Help! The Wolf is Coming! is a children’s board book in which the main character is a ferocious wolf. The story is aimed at younger children and allows them to interact to stop the wolf in its tracks.
Help! The Wolf is Coming! is aimed at children aged between 1 and 3 because it comes in a board format and also allows the child to physically interact with the book. The young reader is given clear instructions on what they will achieve by tilting the book, moving it and shaking the pages to stop the wolf. The book itself contains the answers to stop this ferocious wolf.
- Interactive: calls for the participation of the child to follow the history.
- Adaptation of a classic tale: it is one of the classic adversaries of children’s literature, the ferocious wolf from Little Red Riding Hood, but used to adapt the story and offer a different take on a classic tale.

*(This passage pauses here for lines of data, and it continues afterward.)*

DFT results

3C-SiC in F-43m, Ta on C's site, charge +3, Ta relaxed off the site, like an interstitial beside a vacancy, no free-carrier scattering, 1e20 defects/cm³, 300 K, relaxation-time approximation
functional: r2SCAN + T-matrix and Boltzmann transport
remark: this method missed its lab check on dopants that give free carriers; the defect's scattering is probably a little low; may not be converged in the phonon mesh
phonon frequency (below which 50% of the heat is carried): 1.7 THz
phonon mean free path (below which 50% of the heat is carried): 2100 nm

- Board book: young children love this kind of book, which they can play with as well as read
Reading has a very important role in child development because it develops language, which is one of the main ways of developing intelligence in the child. Throughout their life it will affect their comprehension skills and will be one of the main vehicles for learning.
That’s why up to the age of 3, the ideal book is sturdy, with large images, made from fabric, vinyl or cardboard and with no more than one word per page. After 8 months you can start reading books with flaps, because the child will discover and remember the changes in the objects. It is also useful to include repeated phrases, rhymes and onomatopoeias, playing with the musical quality of language. From birth up to 6 months of age, during the first stage of the child’s life, they try to copy the sounds that they hear, but they are imitating rather than trying to reproduce what they are hearing. As they get older they will try to reproduce these sounds, to practice. From the age of one their intelligence will develop, their language will progress and they will start to understand that when words are spoken they mean something and are associated with things. After the age of two, the parent can take on a conversational role. That’s why we can also use this book to ask them what they thought about the ending and how they have played with this story.